→ **Assignment**: From the forum post below about an Apache Beam exception in the wordcount example, list every line that begins with "//", in order.

Apache Beam exception when running wordcount example

Apache Beam exception when running wordcount example - google-cloud-dataflow

I think I followed very step on the document, but I still ran into this exception. (the only different is that I run this from Eclipse J2EE, but I won't expect this really maters, doesn't it?)
Code: (I didn't write this, it's right from the beam project example). I think you'd have to specify a google cloud platform project and provide the right credential to access it. However, I didn't find anywhere in this example project that does the setting up.
public static void main(String[] args) {
// Create a PipelineOptions object. This object lets us set various execution
// options for our pipeline, such as the runner you wish to use. This example
// will run with the DirectRunner by default, based on the class path configured
// in its dependencies.

→ **Dataset extract**:
{"formula": "solid Bi(iPr)3", "case": "molecular crystal, space group Pc, 2 formula units per primitive cell", "xc": "r2SCAN-D4//rev-vdW-DF2", "remark": "the same calculation in rev-vdW-DF2 missed its lab check on differences between like compounds", "magnitude of the static lattice energy (vibrations neglected) [kJ/mol]": 75.5, "approximate solid-to-gas enthalpy change at 298 K (static energy change − 2RT) [kJ/mol]": 70.5, "D4 London dispersion contribution to the sublimation energy (no vibrations) [kJ/mol]": 51.7}
{"formula": "solid Hf(C13H21)(C7H7) (C13H21 has SMILES CC(C)(C)c1cc[c-](C(C)(C)C)c1, C7H7 has SMILES C1=CC=C[CH-]C=C1)", "case": "molecular crystal, SG P21/c, 4 f.u./primitive cell, hypothetical packing modeled on the Zr analog", "xc": "r2SCAN+rVV10//rev-vdW-DF2", "remark": "the same calculation in rev-vdW-DF2 missed its lab check on differences between like compounds", "magnitude of the static lattice energy (vibrations neglected) [kJ/mol]": 129.6, "approximate solid-to-gas enthalpy change at 298 K (static energy change − 2RT) [kJ/mol]": 124.7}
{"formula": "solid CH3GeNO (SMILES O=C=[N][GeH3])", "case": "Pnma molecular crystal, 4 f.u. per primitive cell", "xc": "r2SCAN-D4//rev-vdW-DF2", "remark": "the same calculation in rev-vdW-DF2 missed its lab check on differences between like compounds", "magnitude of the static lattice energy (vibrations neglected) [kJ/mol]": 54.7, "heat of sublimation at 298 K [kJ/mol]": 48.4, "D4 London dispersion contribution to the sublimation energy (no vibrations) [kJ/mol]": 21.2}
{"formula": "solid Cu(C10H11O2)2 (C10H11O2 has SMILES CC(C)c1cccc([O-])c(=O)c1)", "case": "molecular solid crystallizing in P21/c, primitive cell containing 2 formula units", "xc": "r2SCAN-D4//rev-vdW-DF2", "remark": "the same calculation in rev-vdW-DF2 missed its lab check on differences between like compounds", "magnitude of the static lattice energy (vibrations neglected) [kJ/mol]": 169.8, "approximate solid-to-gas enthalpy change at 298 K (static energy change − 2RT) [kJ/mol]": 164.8, "D4 London dispersion contribution to the sublimation energy (no vibrations) [kJ/mol]": 103.8}
{"formula": "solid Hf(C14H18Si2)(NEt2)2 (C14H18Si2 has SMILES C[Si]1(C)c2ccc[c-]2[Si](C)(C)c2ccc[c-]21)", "case": "molecular crystal, SG P21/c, 4 f.u./primitive cell, hypothetical packing modeled on the Zr analog", "xc": "rev-vdW-DF2", "remark": "this method missed its lab check on differences between like compounds; this functional's sublimation energies depend on the pseudopotentials", "magnitude of the static lattice energy (vibrations neglected) [kJ/mol]": 147.6, "approximate solid-to-gas enthalpy change at 298 K (static energy change − 2RT) [kJ/mol]": 142.6, "negative of the intermolecular lattice energy [kJ/mol]": 155.3, "energy change on relaxing an isolated molecule from its crystal geometry [kJ/mol]": -7.7}
{"formula": "solid Al(C13H35N3Si3)Cl (C13H35N3Si3 has SMILES C[Si](C)(C)[N-]CCN(CC[N-][Si](C)(C)C)[Si](C)(C)C)", "case": "molecular crystal, space group P21/c, 4 formula units per primitive cell", "xc": "r2SCAN-D4//rev-vdW-DF2", "remark": "the same calculation in rev-vdW-DF2 missed its lab check on differences between like compounds", "magnitude of the static lattice energy (vibrations neglected) [kJ/mol]": 119.6, "approximate solid-to-gas enthalpy change at 298 K (static energy change − 2RT) [kJ/mol]": 114.6, "D4 London dispersion contribution to the sublimation energy (no vibrations) [kJ/mol]": 80.9}
{"formula": "solid Ti(C5Me5)2(OtBu)", "case": "molecular solid crystallizing in P21/c, primitive cell containing 4 formula units", "xc": "PBE0-D4//rev-vdW-DF2", "remark": "the same calculation in rev-vdW-DF2 missed its lab check on differences between like compounds", "magnitude of the static lattice energy (vibrations neglected) [kJ/mol]": 102.9, "approximate solid-to-gas enthalpy change at 298 K (static energy change − 2RT) [kJ/mol]": 98.0, "D4 London dispersion contribution to the sublimation energy (no vibrations) [kJ/mol]": 123.6}
{"formula": "solid Ni(C7H14NS2)2 (C7H14NS2 has SMILES CCCN(CCC)C(=S)[S-])", "case": "type: molecular crystal, space group: P-1, Z (primitive): 2, model: ordered (actual crystal disordered)", "xc": "r2SCAN+rVV10//rev-vdW-DF2", "remark": "the same calculation in rev-vdW-DF2 missed its lab check on differences between like compounds", "magnitude of the static lattice energy (vibrations neglected) [kJ/mol]": 186.8, "heat of sublimation at 298 K [kJ/mol]": 183.6}
{"formula": "solid Rh(C5H6ClO2)3 (C5H6ClO2 has SMILES CC(=O)C(Cl)=C(C)[O-])", "case": "molecular crystal, SG C2/c, 2 f.u./primitive cell, hypothetical packing modeled on the Fe analog", "xc": "r2SCAN+rVV10//rev-vdW-DF2", "remark": "the same calculation in rev-vdW-DF2 missed its lab check on differences between like compounds", "magnitude of the static lattice energy (vibrations neglected) [kJ/mol]": 153.5, "approximate solid-to-gas enthalpy change at 298 K (static energy change − 2RT) [kJ/mol]": 148.5}
{"formula": "solid Ti(C5H4Me)2Cl2", "case": "molecular crystal, space group Pnma, 4 formula units per primitive cell, hypothetical packing copied from the Hf analogue", "xc": "r2SCAN-D4//rev-vdW-DF2", "remark": "the same calculation in rev-vdW-DF2 missed its lab check on differences between like compounds", "magnitude of the static lattice energy (vibrations neglected) [kJ/mol]": 111.8, "approximate solid-to-gas enthalpy change at 298 K (static energy change − 2RT) [kJ/mol]": 106.8, "D4 London dispersion contribution to the sublimation energy (no vibrations) [kJ/mol]": 59.2}
{"formula": "sublimation 2 In(C4H7)3(s) → In2C24H42(g) (C4H7 has SMILES C=C([CH2-])C)", "case": "chain-like P21/c structure with a 4-formula-unit primitive cell", "xc": "rev-vdW-DF2", "remark": "this method missed its lab check on differences between like compounds; this functional's sublimation energies depend on the pseudopotentials", "magnitude of the static lattice energy (vibrations neglected) [kJ/mol]": 202.0, "approximate solid-to-gas enthalpy change at 298 K (static energy change − 2RT) [kJ/mol]": 197.0}
{"formula": "formation of AlBr3(g) from 1/2 Al2Br6(s)", "case": "molecular solid crystallizing in P21/c, primitive cell containing 2 formula units", "xc": "PBE0-D4//rev-vdW-DF2", "remark": "the same calculation in rev-vdW-DF2 missed its lab check on differences between like compounds", "magnitude of the static lattice energy (vibrations neglected) [kJ/mol]": 115.7, "heat of sublimation at 298 K [kJ/mol]": 110.9}
{"formula": "solid In(iPr-guan)(NMe2)2", "case": "molecular crystal, SG P21/c, 4 f.u./primitive cell, hypothetical packing modeled on the Ga analog", "xc": "PBE0-D4//rev-vdW-DF2", "remark": "the same calculation in rev-vdW-DF2 missed its lab check on differences between like compounds; the real compound may be bridged, and far less volatile", "magnitude of the static lattice energy (vibrations neglected) [kJ/mol]": 98.9, "approximate solid-to-gas enthalpy change at 298 K (static energy change − 2RT) [kJ/mol]": 93.9, "D4 London dispersion contribution to the sublimation energy (no vibrations) [kJ/mol]": 109.4}
{"formula": "solid Mo(C5H12N2S)2(CO)4 (C5H12N2S has SMILES CN(C)C(=S)N(C)C)", "case": "molecular crystal, space group P-1, 2 formula units per primitive cell", "xc": "r2SCAN-D4//rev-vdW-DF2", "remark": "the same calculation in rev-vdW-DF2 missed its lab check on differences between like compounds", "magnitude of the static lattice energy (vibrations neglected) [kJ/mol]": 164.5, "approximate solid-to-gas enthalpy change at 298 K (static energy change − 2RT) [kJ/mol]": 159.5, "D4 London dispersion contribution to the sublimation energy (no vibrations) [kJ/mol]": 83.7}
{"formula": "Sn(NO3)4 in the solid state", "case": "molecular solid crystallizing in P21/c, primitive cell containing 4 formula units", "xc": "r2SCAN+rVV10//rev-vdW-DF2", "remark": "the same calculation in rev-vdW-DF2 missed its lab check on differences between like compounds", "magnitude of the static lattice energy (vibrations neglected) [kJ/mol]": 100.1, "heat of sublimation at 298 K [kJ/mol]": 94.8}
{"formula": "sublimation 2 Cu(O2CtBu)(s) → Cu2C10H18O4(g)", "case": "chain-like P-1 structure with a 10-formula-unit primitive cell", "xc": "r2SCAN-D4//rev-vdW-DF2", "remark": "the same calculation in rev-vdW-DF2 missed its lab check on differences between like compounds", "magnitude of the static lattice energy (vibrations neglected) [kJ/mol]": 161.5, "approximate solid-to-gas enthalpy change at 298 K (static energy change − 2RT) [kJ/mol]": 156.5}
{"formula": "solid Zr(C5H4SiMe3)(C7H7) (C5H4SiMe3 has SMILES C[Si](C)(C)c1cc[cH-]c1, C7H7 has SMILES C1=CC=C[CH-]C=C1)", "case": "molecular crystal, space group P21/c, 4 formula units per primitive cell", "xc": "PBE0-D4//rev-vdW-DF2", "remark": "the same calculation in rev-vdW-DF2 missed its lab check on differences between like compounds", "magnitude of the static lattice energy (vibrations neglected) [kJ/mol]": 101.8, "heat of sublimation at 298 K [kJ/mol]": 96.2, "D4 London dispersion contribution to the sublimation energy (no vibrations) [kJ/mol]": 110.1}
{"formula": "sublimation Zn4(C5H9O)4(Et)4(s) → Zn4(C5H9O)4(Et)4(g) (C5H9O has SMILES [O-]C1CCCC1)", "case": "molecules packed in space group P21, Z(primitive) = 2", "xc": "r2SCAN+rVV10//rev-vdW-DF2", "remark": "the same calculation in rev-vdW-DF2 missed its lab check on differences between like compounds", "magnitude of the static lattice energy (vibrations neglected) [kJ/mol]": 191.4, "approximate solid-to-gas enthalpy change at 298 K (static energy change − 2RT) [kJ/mol]": 186.4}
{"formula": "the sublimation Al2(NiPr2)2H4(s) → Al2(NiPr2)2H4(g)", "case": "molecular crystal, space group C2/c, 2 formula units per primitive cell", "xc": "r2SCAN+rVV10//rev-vdW-DF2", "remark": "the same calculation in rev-vdW-DF2 missed its lab check on differences between like compounds", "magnitude of the static lattice energy (vibrations neglected) [kJ/mol]": 122.3, "heat of sublimation at 298 K [kJ/mol]": 119.1}
{"formula": "solid C5H10Ge (SMILES C#[C][Ge]([CH3])([CH3])[CH3])", "case": "molecular crystal, space group P21, 6 formula units per primitive cell, hypothetical packing copied from the Si analogue", "xc": "r2SCAN-D4//rev-vdW-DF2", "remark": "the same calculation in rev-vdW-DF2 missed its lab check on differences between like compounds", "magnitude of the static lattice energy (vibrations neglected) [kJ/mol]": 50.9, "approximate solid-to-gas enthalpy change at 298 K (static energy change − 2RT) [kJ/mol]": 46.0, "D4 London dispersion contribution to the sublimation energy (no vibrations) [kJ/mol]": 30.5}
{"formula": "the sublimation In2(dmae)2(Me)4(s) → In2(dmae)2(Me)4(g)", "case": "molecular crystal, space group Pccn, 4 formula units per primitive cell", "xc": "rev-vdW-DF2", "remark": "this method missed its lab check on differences between like compounds; this functional's sublimation energies depend on the pseudopotentials", "magnitude of the static lattice energy (vibrations neglected) [kJ/mol]": 120.1, "approximate solid-to-gas enthalpy change at 298 K (static energy change − 2RT) [kJ/mol]": 115.1, "negative of the intermolecular lattice energy [kJ/mol]": 125.5, "energy change on relaxing an isolated molecule from its crystal geometry [kJ/mol]": -5.4}
{"formula": "solid Zn(C10H23B2N2)2 (C10H23B2N2 has SMILES CB1[C-](C)B(C)N(C(C)C)N1C(C)C)", "case": "type: molecular crystal, space group: P-1, Z (primitive): 3, model: ordered (actual crystal disordered)", "xc": "PBE0-D4//rev-vdW-DF2", "remark": "the same calculation in rev-vdW-DF2 missed its lab check on differences between like compounds", "magnitude of the static lattice energy (vibrations neglected) [kJ/mol]": 116.2, "approximate solid-to-gas enthalpy change at 298 K (static energy change − 2RT) [kJ/mol]": 111.2, "D4 London dispersion contribution to the sublimation energy (no vibrations) [kJ/mol]": 140.7}
{"formula": "solid Al(thf)Cl3", "case": "molecular crystal, space group P21, hypothetical packing copied from the Ga analogue", "xc": "PBE0-D4//rev-vdW-DF2", "remark": "the same calculation in rev-vdW-DF2 missed its lab check on differences between like compounds", "magnitude of the static lattice energy (vibrations neglected) [kJ/mol]": 99.1, "heat of sublimation at 298 K [kJ/mol]": 94.5, "D4 London dispersion contribution to the sublimation energy (no vibrations) [kJ/mol]": 74.6}
{"formula": "solid Al(C5H6ClO2)3 (C5H6ClO2 has SMILES CC(=O)C(Cl)=C(C)[O-])", "case": "molecular solid crystallizing in C2/c, primitive cell containing 2 formula units", "xc": "PBE0-D4//rev-vdW-DF2", "remark": "the same calculation in rev-vdW-DF2 missed its lab check on differences between like compounds", "magnitude of the static lattice energy (vibrations neglected) [kJ/mol]": 131.5, "approximate solid-to-gas enthalpy change at 298 K (static energy change − 2RT) [kJ/mol]": 126.5, "D4 London dispersion contribution to the sublimation energy (no vibrations) [kJ/mol]": 154.7}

→ **Response area**:
- // Create a PipelineOptions object. This object lets us set various execution
- // options for our pipeline, such as the runner you wish to use. This example
- // will run with the DirectRunner by default, based on the class path configured
- // in its dependencies.